The amount of tax relief you can get on your own contributions to a pension depends on your age. Tax relief is granted at your marginal (highest) tax rate. But there is no relief in respect of PRSI and the Universal Social Charge. Historically, such reliefs were available but in recent years have been abolished.
Each individual is entitled to a maximum annual amount of earnings for which tax relief is given. This is currently (2016) €115,000 and it’s adjusted periodically by the Minister for Finance. If you make contributions, but do not get tax relief on them because you exceed the tax relief limits, you can apply for tax relief on these contributions in the future.
Please see the table below which illustrates the maximum tax relieved contributions an individual can receive under current Revenue Limits.
|Age||Contribution Limits for Relief as a %of Net Relevant Earnings|
|60 and over||40%|
Employer contributions to pension arrangements are fully deductible for corporation tax purposes up to certain limits
Contributions paid by employers to occupational pension schemes are not treated as a benefit-in-kind and can be paid in addition to the contribution limits for employee contributions.
Contributions paid by employers to PRSAs are treated as a benefit-in-kind but income tax relief is provided subject to the overall contribution limits for employee contributions. Employer contributions to PRSAs are not subject to PRSI or the Universal Social Charge (USC).
Tax is generally not charged on the investment income or capital gains earned by pension funds. However, the Minister for Finance introduced a temporary Pension Levy of 0.6% of pension fund assets, payable for each of the 4 years 2011 – 2014 and an additional levy of 0.15% for 2014 and 2015. Therefore, in 2014 the levy increased to 0.75% and in 2015, the levy was 0.15%. The levy was based on the market value of the pension fund on 30 June each year. The levy has been discontinued from 2016.
All annuity payments are taxable as income under the PAYE system & are also subject to the Universal Social Charge, but not PRSI.
State pensions are taxable but they are paid without tax being deducted. If you have an occupational pension, your tax-free allowance should be reduced when a State pension is being paid. This means that you will pay more tax on your occupational pension, to account for the tax that is due on the State pension.

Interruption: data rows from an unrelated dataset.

Relaxed structures from a DFT study of Na in place of Pb at the 180° domain wall on (100) in tetragonal PbTiO3

They can include metastable forms and reference structures, such as a clean host or a free molecule. Learned potentials proposed many of the starting structures, and made any amorphous part.

The defect with the wall at one place (NaO108Pb35Ti36, charge -1), relaxed in r2SCAN+rVV10:
180
Lattice="8.2658 0 0 0 7.8106 0 0.0004 0.0001 35.1343" pbc="T T T"
O 2.017 1.866 0.002
O 6.153 1.863 0
O 2.017 5.767 0.002
O 6.151 5.772 0
O 0.063 1.916 1.925
O 4.197 1.917 1.923
Ti 1.874 2.006 1.941
Ti 6.01 2.006 1.94
O 0.063 5.823 1.924
O 4.197 5.822 1.923
Ti 1.875 5.911 1.941
Ti 6.009 5.911 1.941
O 2.132 3.877 1.971
O 6.266 3.877 1.968
O 2.134 7.782 1.968
O 6.265 7.782 1.97
Pb 3.754 0.031 3.901
Pb 7.886 0.031 3.901
O 2.177 1.921 3.907
O 6.31 1.923 3.907
Pb 3.754 3.936 3.901
Pb 7.886 3.936 3.901
O 2.177 5.829 3.907
O 6.31 5.827 3.907
O 0.084 1.931 5.857
O 4.216 1.931 5.857
Ti 1.855 1.955 5.859
Ti 5.988 1.956 5.859
O 2.179 3.888 5.856
O 6.312 3.888 5.857
O 0.084 5.836 5.857
O 4.216 5.836 5.857
Ti 1.855 5.861 5.859
Ti 5.988 5.861 5.859
O 2.179 7.793 5.857
O 6.311 7.793 5.856
Pb 3.752 0.031 7.82
Pb 7.885 0.031 7.819
O 2.176 1.923 7.807
O 6.308 1.922 7.807
Pb 3.752 3.936 7.819
Pb 7.884 3.936 7.819
O 2.176 5.827 7.807
O 6.308 5.827 7.807
O 2.13 3.877 9.744
O 6.261 3.876 9.744
O 2.129 7.782 9.744
O 6.262 7.782 9.744
O 0.059 1.917 9.789
O 4.194 1.916 9.791
Ti 1.871 2.005 9.777
Ti 6.006 2.005 9.777
O 0.059 5.821 9.789
O 4.194 5.822 9.791
Ti 1.871 5.91 9.776
Ti 6.006 5.911 9.777
Pb 4.105 0.2 11.736
Pb 8.244 0.201 11.742
O 2.011 1.865 11.713
O 6.146 1.865 11.715
Pb 4.104 4.105 11.736
Pb 8.242 4.106 11.741
O 2.012 5.769 11.713
O 6.147 5.77 11.715
O 3.985 1.923 13.627
O 8.115 1.922 13.631
O 3.985 5.828 13.627
O 8.115 5.828 13.631
Ti 2.174 2.01 13.673
Ti 6.303 2.01 13.67
O 1.91 3.881 13.668
O 6.043 3.881 13.673
Ti 2.174 5.915 13.673
Ti 6.303 5.915 13.671
O 1.911 7.786 13.666
O 6.042 7.786 13.674
O 1.883 1.926 15.614
O 6.006 1.929 15.619
Pb 0.301 3.936 15.649
O 1.884 5.834 15.614
O 6.006 5.833 15.619
Pb 0.301 0.03 15.652
Pb 4.434 0.03 15.652
Pb 4.434 3.935 15.655
O 8.11 1.935 17.548
O 8.11 5.846 17.548
O 3.98 1.94 17.574
Ti 2.208 1.952 17.591
Ti 6.34 1.952 17.59
O 1.882 3.893 17.554
O 6.019 3.893 17.567
O 3.98 5.841 17.573
Ti 2.208 5.858 17.591
Ti 6.341 5.857 17.59
O 1.889 7.798 17.56
O 6.015 7.798 17.563
O 1.877 1.947 19.511
O 6.044 1.933 19.53
O 1.878 5.835 19.512
O 6.045 5.85 19.53
Pb 0.331 3.901 19.555
Pb 4.449 3.903 19.588
Pb 0.32 7.808 19.575
Pb 4.438 7.809 19.568
O 1.955 7.799 21.431
Ti 2.205 1.918 21.516
Ti 6.383 1.932 21.499
O 8.143 1.89 21.505
O 3.986 1.96 21.464
O 1.865 3.893 21.454
O 6.07 3.894 21.48
O 3.986 5.824 21.464
Ti 2.205 5.876 21.514
Ti 6.383 5.864 21.498
O 8.143 5.896 21.507
O 6.014 7.799 21.476
O 6.025 1.932 23.425
O 1.95 1.97 23.425
Pb 0.335 3.899 23.428
Pb 4.442 3.902 23.428
O 1.95 5.812 23.425
O 6.026 5.854 23.425
Na 0.395 7.802 23.427
Pb 4.438 7.807 23.428
Ti 2.205 1.918 25.337
O 8.144 1.891 25.344
Ti 2.206 5.876 25.338
O 8.144 5.895 25.342
Ti 6.384 1.931 25.354
O 3.986 1.96 25.385
O 1.866 3.892 25.394
O 6.07 3.893 25.368
O 3.986 5.823 25.384
Ti 6.384 5.864 25.355
O 1.956 7.798 25.417
O 6.014 7.799 25.372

There is a limit on the amount of pension income you can get from an occupational pension scheme at normal retirement age- broadly speaking this is 2/3rds of your Final Remuneration, if you have completed 10 years’ service and have no benefits from a previous scheme.
The first €200,000 of pension lump sums payable is currently (2016) tax free. This is a total lifetime limit even if lump sums are taken at different times and from different pension arrangements.

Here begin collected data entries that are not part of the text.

Relaxed structures: amorphous Sn52Zn25Al13W10 oxide

A learned potential made each cell by melting and quenching, and DFT then relaxed it at 0 K.

A cell of the glass, with its volume free (Al4O65Sn19W4Zn9), relaxed in r2SCAN+rVV10:
101
Lattice="10.8253 0 0 0 10.8253 0 0 0 10.8253" pbc="T T T"
Zn 0.493 4.969 0.041
O 4.427 0.81 0.2
Zn 6.451 4.666 0.24
O 3.433 7.259 0.365
Zn 9.605 2.218 0.461
O 3.416 3.484 0.504
Zn 6.484 1.664 0.614
O 9.922 6.266 0.735
O 6.422 7.076 0.742
W 2.344 8.592 0.891
O 8.675 8.572 0.893
W 3.162 1.808 0.952
O 0.838 9.963 1.023
Sn 6.772 9.25 1.249
O 8.01 2.73 1.438
O 0.972 4.176 1.729
O 6.995 0.289 1.817
O 1.182 7.584 1.805
O 3.41 9.464 2.03
O 5.75 4.713 2.096
O 9.981 1.14 2.242
Sn 9.971 7.346 2.424
O 2.125 1.2 2.508
O 4.385 2.089 2.512
Sn 6.061 6.56 2.73
Sn 0.599 10.779 2.918
O 5.959 8.582 2.952
Sn 8.179 1.583 3.087
O 3.21 4.542 3.186
Al 4.995 3.547 3.265
O 4.017 6.94 3.331
O 8.164 6.858 3.347
W 1.378 4.618 3.408
O 10.29 9.069 3.469
O 0.116 5.974 3.589
Zn 3.536 1.009 3.926
O 6.554 2.76 3.861
Sn 4.059 8.875 3.971
O 0.808 3.18 4.269
O 8.062 10.633 4.272
O 2.293 9.912 4.367
O 4.952 10.59 4.511
O 6.054 5.825 4.669
O 8.873 2.308 4.886
O 0.226 0.37 4.968
O 4.448 3.681 5.073
Sn 3.971 5.783 5.084
O 2.008 5.347 5.343
Sn 9.587 9.695 5.312
Sn 7.861 6.659 5.404
Zn 10.229 3.445 5.554
O 6.918 8.516 5.644
Sn 7.269 3.286 5.68
O 8.548 4.828 5.71
O 4.126 7.836 5.734
Sn 6.586 10.562 5.66
O 2.833 1.326 5.764
O 9.44 7.745 6.116
O 6.325 1.587 6.341
W 1.697 10.669 6.304
O 0.386 9.29 6.487
Sn 4.07 2.584 6.768
O 8.504 10.498 6.88
O 2.852 9.556 7.077
O 5.809 3.734 7.248
O 10.782 4.259 7.188
O 3.763 5.909 7.168
O 6.933 6.409 7.267
Al 3.247 7.766 7.321
Sn 1.736 5.167 7.448
O 5.721 10.072 7.449
O 1.523 7.221 7.458
Al 10.675 7.863 7.571
Sn 6.284 8.225 7.582
O 8.255 2.962 7.714
O 1.159 0.609 7.862
O 2.834 3.549 7.94
Zn 5.495 5.395 8.086
O 4.596 1.471 8.354
Sn 6.526 2.166 8.47
Sn 9.289 4.484 8.557
O 9.861 6.539 8.595
O 4.557 7.884 8.598
O 10.386 9.129 8.945
Sn 8.688 10.319 8.859
O 7.702 8.514 9.058
Zn 4.921 10.563 9.294
O 7.099 0.523 9.505
O 1.716 5.41 9.478
Zn 3.391 4.563 9.777
O 7.826 5.355 9.76
Sn 0.812 10.678 9.817
O 5.029 5.609 9.904
O 9.835 0.696 9.965
O 2.348 9.366 9.976
O 10.163 3.614 10.083
O 6.126 3.017 10.179
Sn 8.69 7.108 10.217
Al 4.977 7.368 10.346
O 5.439 9.159 10.589
O 1.767 1.422 10.657

A cell of the glass, with its volume free (Al6O65Sn19W3Zn9), relaxed in r2SCAN+rVV10:
102
Lattice="10.9072 0 0 0 10.9072 0 0 0 10.9072" pbc="T T T"
O 4.991 4.236 0.042
Al 8.172 2.373 0.051
O 5.691 9.835 0.342
O 0.337 9.589 0.559
O 9.816 1.999 0.682
Al 7.349 10.496 0.799
Sn 6.608 7.521 0.914
O 2.016 3.171 0.992
Sn 1.594 8.016 0.985
Sn 3.338 4.582 1.063
Al 6.371 4.235 1.254
Zn 2.467 1.297 1.372
Zn 0.063 3.438 1.446
Sn 10.125 0.147 1.466
O 7.183 5.788 1.666
O 4.795 7.661 1.794
O 7.554 3.059 1.882
O 2.476 6.266 1.876
O 4.278 0.778 1.957
O 7.472 8.995 1.963
Sn 4.461 9.637 2.002
O 8.055 0.519 2.218
O 2.52 9.314 2.241
O 0.845 0.873 2.385
O 4.847 4.544 2.426
O 0.389 7.635 2.709
O 0.448 4.464 3.147
O 9.808 9.894 3.213
Zn 4.607 6.255 3.317
Zn 7.561 5.769 3.523
O 5.603 10.215 3.585
Sn 7.907 2.27 3.68
Sn 1.444 6.175 3.674
Sn 7.758 10.017 3.726
O 2.727 1.944 3.773
O 10.008 2.313 3.794
Sn 4.64 1.162 3.95
O 6.248 7.117 3.943
Sn 0.576 9.157 4.039
Al 0.883 1.575 4.071
O 5.949 2.591 4.178
O 8.247 4.299 4.465
O 3.17 5.496 4.53
Zn 2.862 3.586 4.688
O 2.136 7.989 4.677
O 7.817 0.689 4.924
O 0.872 0.018 5
Sn 10.323 4.006 5.01
O 0.145 5.992 5.184
O 7.507 8.97 5.388
O 0.975 2.829 5.489
O 8.181 6.623 5.82
W 6.387 7.589 5.811
O 4.733 8.522 5.767
O 4.378 0.679 5.854
O 10.619 8.694 5.891
O 5.893 5.705 6.016
O 8.822 2.633 6.243
Al 3.02 8.204 6.173
O 3.49 3.402 6.503
Sn 7.676 4.668 6.547
Zn 4.012 5.256 6.595
Sn 10.026 6.902 6.724
O 9.679 4.823 6.853
Zn 5.242 10.215 6.862
Sn 0.43 10.356 6.943
Zn 4.904 2.159 6.957
O 2.301 9.478 7.072
O 9.49 0.126 7.249
Zn 1.903 2.573 7.312
O 6.62 3.121 7.325
W 8.225 1.384 7.426
O 3.214 6.948 7.36
O 6.712 0.402 7.603
O 6.459 7.896 7.626
O 1.506 0.835 7.995
O 0.475 6.411 8.175
O 9.072 7.793 8.297
O 7.38 5.426 8.419
O 4.536 5.133 8.481
O 1.283 3.867 8.608
O 4.432 10.153 8.632
O 0.413 9.497 8.822
Al 7.43 7.121 8.928
O 4.85 2.233 8.987
O 8.549 2.019 9.054
Sn 5.977 3.982 9.146
Sn 2.404 10.144 9.06
Sn 3.942 6.882 9.228
W 0.821 5.286 9.546
Sn 5.059 0.568 10.028
O 5.777 7.07 10.014
Sn 9.936 8.624 10.038
O 2.876 8.369 10.186
O 2.548 5.653 10.266
O 8.137 7.648 10.514
O 3.078 0.373 10.598
O 7.344 3.865 10.567
O 10.566 4.58 10.678
O 0.29 7.11 10.658
O 8.893 10.249 10.837
O 6.835 1.11 10.86

A cell of the glass, with its volume free (Al4O63Sn18W4Zn9), relaxed in r2SCAN+rVV10:
98
Lattice="10.5934 0 0 0 10.5934 0 0 0 10.5934" pbc="T T T"
O 8.237 1.826 0.281
O 0.617 8.766 0.354
Sn 5.248 1.033 0.639
O 1.635 5.63 0.679
O 9.694 6.842 0.785
O 6.105 7.757 0.793
Al 0.821 10.507 0.808
O 9.848 4.227 0.861
Sn 3.435 4.392 1.122
Al 7.185 9.04 1.12
Zn 8.244 5.501 1.373
Zn 4.253 7.712 1.427
O 6.857 0.155 1.476
O 4.469 2.673 1.616
O 9.658 10.454 1.732
Sn 0.868 7.296 1.793
O 4.233 0.114 2.079
W 8.482 1.326 2.123
O 2.103 3.241 2.151
O 4.123 5.807 2.231
O 1.568 0.31 2.408
O 10.034 2.166 2.532
Sn 0.286 3.955 2.55
O 2.587 8.04 2.472
O 7.808 8.472 2.72
Sn 3.089 1.556 2.797
O 7.542 2.759 2.812
O 7.035 5.861 2.912
O 1.061 5.747 3.263
O 5.211 8.045 3.515
O 10.534 7.978 3.517
O 9.319 4.842 3.567
Zn 9.392 9.481 3.559
Zn 3.075 6.303 3.74
Zn 2.259 9.464 3.715
O 8.114 0.385 3.781
W 6.905 7.331 3.879
O 0.804 3.231 4.494
Sn 7.963 3.744 4.578
O 3.073 2.057 4.816
Sn 10.214 6.347 4.804
O 6.075 3.851 4.875
O 3.463 4.69 4.909
O 3.784 10.209 4.861
O 8.343 7.165 5.028
O 2.921 7.508 5.289
O 1.201 9.865 5.275
O 5.792 6.665 5.499
Sn 4.663 8.532 5.471
O 6.637 9.158 5.485
W 2.091 3.662 5.632
O 8.604 2.202 5.673
Sn 7.489 0.44 5.759
O 1.226 5.347 5.897
O 9.242 9.852 5.851
Al 3.927 0.964 5.986
O 9.076 4.952 6.12
O 5.66 1.22 6.26
Sn 5.195 4.875 6.269
O 0.173 7.595 6.388
W 0.214 9.587 6.716
O 3.789 3.434 7.017
Sn 2.047 6.919 7.034
Zn 9.769 2.989 7.119
O 1.262 3.023 7.204
O 0.468 0.677 7.429
O 4.701 8.907 7.439
O 3.896 6.006 7.461
Zn 6.685 8.725 7.589
O 3.307 0.773 7.675
O 6.715 4.404 7.695
Sn 8.27 5.788 7.817
O 1.9 8.762 7.837
O 7.403 10.473 7.828
Zn 5.636 0.944 8.205
O 8.498 2.034 8.313
O 6.913 7.079 8.377
O 9.91 9.323 8.509
O 1.544 5.606 8.557
O 9.384 4.28 8.734
Sn 3.212 4.476 8.651
Sn 1.735 1.441 8.83
O 9.729 6.795 8.875
Sn 3.507 9.316 9.061
Sn 8.883 0.344 9.291
Sn 7.496 3.325 9.507
O 5.786 2.269 9.662
O 5.159 10.319 9.718
O 2.323 3.112 9.817
Zn 5.682 6.573 9.898
Sn 0.062 5.321 9.97
Al 9.742 8.211 9.976
O 0.099 0.995 10.094
O 4.471 4.903 10.085
O 3.764 7.653 10.054
O 2.412 0.082 10.198
O 7.261 5.073 10.381
O 8.322 9.238 10.376

A cell of the glass, with its volume free (Al4O65Sn19W4Zn9), relaxed in r2SCAN+rVV10:
101
Lattice="10.815 0 0 0 10.815 0 0 0 10.815" pbc="T T T"
O 8.214 2.069 0.02
O 3.388 2.034 0.121
Sn 1.383 9.96 0.378
O 7.899 5.45 0.508
O 10.726 5.795 0.513
O 0.542 1.162 0.586
O 3.175 6.012 0.704
Sn 3.734 3.95 0.762
Sn 6.697 7.107 0.807
O 5.192 8.454 0.769
O 5.738 3.723 0.906
O 8.86 10.57 0.973
O 5.892 0.277 1.271
Sn 1.356 6.838 1.252
O 3.177 10.261 1.284
O 0.261 8.66 1.519
Sn 7.652 1.133 1.877
O 7.94 7.922 2.169
Al 0.178 1.562 2.299
O 5.794 6.152 2.332
Zn 5.028 9.622 2.252
Sn 9.379 9.298 2.535
O 9.391 2.261 2.631
O 3.393 4.202 2.728
Sn 6.496 4.286 2.664
O 1.415 2.634 2.839
O 6.55 2.281 3.071
O 1.378 6.384 3.136
O 0.07 10.766 3.091
O 8.306 4.788 3.418
O 8.083 10.621 3.49
O 3.83 7.989 3.601
Zn 4.321 6.077 3.723
Zn 8.22 6.724 3.732
W 1.948 4.034 4.037
O 9.811 7.898 3.954
O 5.042 10.337 4.063
O 0.188 4.448 4.262
O 2.592 0.195 4.402
Sn 9.344 3.294 4.429
O 5.64 4.736 4.445
Al 0.583 7.306 4.424
Zn 5.962 1.252 4.614
W 3.519 9.441 4.635
O 1.568 8.78 4.722
O 2.848 5.344 4.888
O 6.719 7.715 4.932
Sn 0.665 10.641 5.024
O 10.309 1.565 5.302
Zn 8.441 0.088 5.421
O 7.742 2.676 5.417
O 2.146 2.819 5.459
O 5.125 2.526 5.993
O 0.346 6.644 6.043
Sn 6.537 4.12 6.097
O 8.097 5.581 6.087
O 9.935 9.865 6.08
O 6.733 0.265 6.209
O 3.769 9.187 6.389
O 9.977 3.751 6.527
W 6.949 7.308 6.629
Al 3.433 2.554 6.704
O 1.391 0.539 6.815
Sn 0.37 2.288 7.076
O 5.845 5.836 7.104
O 8.665 7.742 7.131
O 3.569 4.286 7.185
Sn 9.831 5.652 7.217
Zn 1.619 7.092 7.438
O 4.01 1.024 7.54
Sn 6.024 1.367 7.65
O 6.215 8.547 7.658
O 1.331 8.936 7.669
Sn 2.798 10.247 7.92
Sn 10.105 9.115 7.969
O 2.124 2.644 8.149
O 6.62 3.292 8.103
O 0.883 5.006 8.053
O 8.604 10.505 8.515
W 2.565 4.616 8.664
O 2.998 6.482 8.656
O 10.463 7.21 8.692
Zn 5.791 4.975 8.902
O 8.762 5.094 8.873
O 10.702 1.949 9.028
Zn 7.028 9.464 9.198
O 4.073 9.405 9.312
O 6.043 0.424 9.406
O 2.224 0.321 9.647
O 4.178 4.241 9.613
O 10.685 9.867 9.813
O 5.64 6.556 9.928
Al 1.65 2.034 9.994
Sn 9.504 0.685 10.075
Zn 7.911 3.818 10.196
Sn 9.306 6.507 10.222
Sn 3.929 7.548 10.22
O 7.972 8.031 10.213
O 1.826 3.844 10.309
O 2.043 8.122 10.639
Sn 4.411 0.302 10.693

A cell of the glass, with its volume free (Al6O65Sn19W3Zn9), relaxed in r2SCAN+rVV10:
102
Lattice="10.787 0 0 0 10.787 0 0 0 10.787" pbc="T T T"
O 8.799 1.677 0.015
Sn 6.843 2.249 0.057
O 1.267 9.493 0.133
O 6.223 0.301 0.212
O 6.758 4.205 0.373
O 9.88 7.942 0.395
Sn 10.118 9.93 0.386
O 6.733 8.06 0.625
O 10.009 3.813 1.177
Sn 5.126 4.996 1.157
Al 6.816 9.745 1.209
O 2.914 0.476 1.457
O 8.587 6.034 1.504
Sn 2.84 9.216 1.472
O 8.519 10.196 1.486
O 1.657 2.933 1.585
O 4.584 3.101 1.619
O 1.681 7.438 1.57
O 0.036 0.555 1.797
O 7.226 1.995 2.136
Sn 9.011 1.217 2.391
Al 3.045 3.496 2.43
O 3.273 5.201 2.393
W 9.343 4.806 2.53
O 5.901 5.983 2.689
O 3.962 7.986 2.672
O 6.341 9.54 2.843
Al 2.659 6.743 2.859
Sn 1.663 1.1 2.974
Zn 5.654 2.402 3.127
O 1.813 9.804 3.368
O 10.579 5.596 3.539
O 9.972 2.652 3.555
O 7.968 4.197 3.583
Sn 5.821 7.859 3.61
O 2.976 2.438 3.846
O 5.109 0.735 3.875
O 9.254 0.124 4.177
O 7.598 7.009 4.295
Zn 0.006 9.603 4.38
O 5.211 3.727 4.532
Sn 6.57 5.221 4.538
O 2.293 7.159 4.537
Zn 2.876 8.959 4.9
O 0.935 0.904 4.951
O 1.839 4.509 5.02
O 4.948 9.021 5.116
O 5.144 6.471 5.248
Sn 9.827 1.671 5.345
O 10.597 7.921 5.25
W 5.236 0.037 5.457
Sn 0.833 6.152 5.5
Sn 3.501 3.67 5.652
Zn 8.788 7.515 5.702
O 3.37 10.673 5.904
O 7.004 10.78 5.916
O 8.359 2.736 6.3
O 5.111 1.807 6.391
O 7.023 5.078 6.578
O 9.857 5.787 6.644
O 7.116 8.004 6.835
Sn 1.872 0.733 6.947
O 9.188 9.551 6.873
O 2.619 2.565 7.071
O 10.651 1.313 7.18
Sn 5.676 6.508 7.249
O 1.339 9.588 7.185
O 4.25 4.736 7.426
Sn 6.691 2.032 7.518
O 1.439 5.919 7.506
Sn 8.64 4.456 7.63
W 7.476 9.606 7.716
O 4.074 7.468 7.938
Al 10.568 9.312 7.95
O 5.695 10.093 7.944
O 7.973 0.7 8.267
Al 10.703 6.126 8.474
O 10.25 3.656 8.629
Zn 2.799 8.997 8.565
Zn 3.743 2.872 8.664
O 2.925 0.271 8.77
O 7.575 3.24 8.805
Sn 3.007 5.871 8.839
O 10.695 7.838 8.788
Sn 9.741 1.699 9.003
O 8.981 5.881 9.051
O 6.448 6.672 9.135
O 5.376 2.01 9.202
O 7.986 8.961 9.288
O 10.243 10.496 9.273
Zn 4.829 0.044 9.635
O 2.622 4.036 9.693
O 2.3 7.529 9.687
O 0.738 1.896 9.986
O 0.577 5.708 10.198
Zn 5.128 7.722 10.185
Sn 8.123 7.054 10.393
Zn 2.05 0.634 10.487
O 4.246 6.012 10.548
Sn 0.837 3.76 10.652
Al 0.843 7.48 10.696
O 4.129 9.277 10.688

A cell of the glass, with its volume free (Al4O65Sn19W4Zn9), relaxed in r2SCAN+rVV10:
101
Lattice="10.8543 0 0 0 10.8543 0 0 0 10.8543" pbc="T T T"
Sn 4.151 7.878 0.279
Sn 5.127 0.467 0.486
O 8.523 1.727 0.608
O 6.197 7.731 0.643
Sn 9.796 3.334 0.655
W 0.914 6.572 0.722
Al 10.703 9.706 0.745
O 6.922 10.362 0.942
O 5.978 2.226 1.037
Sn 2.53 3.006 1.072
O 0.828 8.304 1.342
O 6.102 5.064 1.43
Al 8.51 0.218 1.603
O 9.093 8.891 1.677
O 10.332 0.309 1.798
O 0.636 3.291 1.77
O 1.954 5.659 1.849
O 10.301 6.144 1.985
Al 5.707 3.53 2.203
O 4.025 7.445 2.159
O 3.931 3.75 2.272
O 4.59 10.707 2.333
O 2.283 1.501 2.411
O 8.986 3.666 2.446
Zn 6.061 7.218 2.625
Zn 3.767 5.647 2.811
Sn 9.466 7.536 3.149
O 7.864 6.4 3.226
Zn 6.242 10.204 3.159
O 7.967 0.178 3.336
Sn 0.42 1.142 3.3
Sn 10.363 4.526 3.528
O 1.504 10.265 3.577
Sn 3.278 0.325 3.754
O 6.395 3.425 3.877
O 6.303 8.585 4.001
O 5.211 5.914 4.138
O 4.724 1.585 4.418
O 0.313 2.848 4.373
O 0.092 6.326 4.42
O 9.601 8.804 4.605
Sn 7.137 5.248 4.694
Al 8.703 10.38 4.826
O 10.215 0.432 4.878
Zn 0.504 9.654 5.147
O 9.104 4.745 5.211
O 3.754 9.855 5.18
O 2.206 1.389 5.348
Zn 5.276 7.621 5.26
W 5.777 2.44 5.63
O 1.231 4.352 6.002
O 7.014 1.293 6.119
O 6.863 6.699 6.144
W 1.197 2.54 6.287
O 6.486 4.059 6.256
O 7.894 9.851 6.319
Sn 10.635 5.716 6.371
O 1.606 8.907 6.432
O 4.092 7.656 6.805
Zn 7.947 8.035 7.02
W 3.485 9.547 6.964
O 4.718 2.322 7.091
O 10.718 1.848 7.195
O 9.713 7.236 7.412
O 5.192 10.016 7.424
Zn 5.969 5.492 7.48
O 4.08 4.918 7.729
O 1.32 6.47 7.692
O 2.769 0.104 7.828
O 10.356 10.006 7.848
O 2.182 2.79 7.871
Sn 7.007 10.757 7.888
O 10.197 4.634 8.05
Sn 0.607 8.404 8.179
Sn 3.219 6.597 8.343
O 8.327 1.313 8.645
O 7.385 5.965 8.676
O 2.693 8.588 8.654
Sn 3.953 3.182 8.843
O 7.393 8.996 8.839
Sn 10.211 0.62 9.143
Zn 0.859 3.848 9.079
Sn 9.379 6.001 9.256
O 5.941 0.904 9.459
O 5.78 3.769 9.534
O 4.827 6.643 9.667
Zn 2.615 10.774 9.754
O 10.717 7.544 9.893
O 10.826 2.342 10.013
Sn 7.199 2.398 10.083
O 2.608 4.049 10.166
O 8.31 4.12 10.331
O 0.848 10.441 10.277
O 3.515 1.65 10.544
Sn 6.58 5.707 10.511
O 2.409 6.875 10.454
O 0.011 5.114 10.616
O 4.087 9.772 10.599
O 9.258 10.209 10.569
O 8.389 6.778 10.835
Sn 7.821 8.746 10.788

Lump sums between €200,001 and €500,000 are taxed at 20%, with any balance over this amount taxed at your marginal rate and subject to the Universal Social Charge.
The amount of cash you can take out of a pension arrangement is limited, with different rules applying depending on the type of arrangement you have.
- For RACs, PRSAs and people transferring to AMRF/ARFs at retirement, the cash limit is 25% of the retirement fund.
- The amount of cash you can get from an occupational pension scheme at normal retirement age is broadly 1.5 times your Final Remuneration, if you have completed 20 years’ service & have no benefits from a previous scheme.
Any amounts drawn down from an Approved Minimum Retirement Fund (AMRF) or Approved Retirement Fund (ARF) are taxed as income and are also subject to the Universal Social Charge.
Where the ARF owner reaches 61 years of age or over during the tax year and where an ARF is set up after 6 April 2000, an imputed distribution is calculated as a percentage (currently 4% (2016)) of the market value of assets in the ARF on 31 December each year.
The imputed distribution rises to 5% where the ARF owner reaches 71 years of age.
The imputed distribution at all ages over 60 is 6% for those with ARF assets and vested PRSAs worth over €2 million. Tax is levied on this amount as if it had been drawn down.
Benefits from a pension fund on the death are assessable on the receiver for the purposes of Capital Acquisitions Tax (CAT) and/or income tax.
Lump sums payable are subject to CAT. Under current legislation, spouses including divorced spouses pay no CAT. Payments to children & other beneficiaries are subject to the CAT thresholds which apply to them (See other section TBA)
Spouses’ and dependants’ pensions are payable subject to income tax in the course of payment, and the Universal Social Charge, but not PRSI deductions.
Benefits payable from AMRF/ARFs can be passed to a spouse or civil partner without payment of CAT or income tax. (A tax rate of 20% applies subsequently on the death of the spouse or civil partner).
Benefits payable to a child under 21 are subject to CAT but not to income tax.
Otherwise AMRF/ARFs are treated as if they had been drawn down on death and are subject to marginal rate income tax (or 30% if inherited by a child over age 21) and also Capital Acquisitions Tax if inherited by strangers.
Individuals have a maximum lifetime limit on the amount of their retirement benefits from all sources (except State pensions).
The limit (known as the Standard Fund Threshold (SFT)) is a limit or ceiling on the total capital value of pension benefits that an individual can draw from tax-relieved pension arrangements. From 1 January 2014, the absolute value of the SFT is €2 million.
From the same date, the value of a defined benefit differs depending on the age at which the pension is drawn down. If the aggregate value of your pension arrangements exceeds €2 million, may be possible to apply to Revenue for a Personal Fund Threshold (PFT) certificate in advance of your retirement date.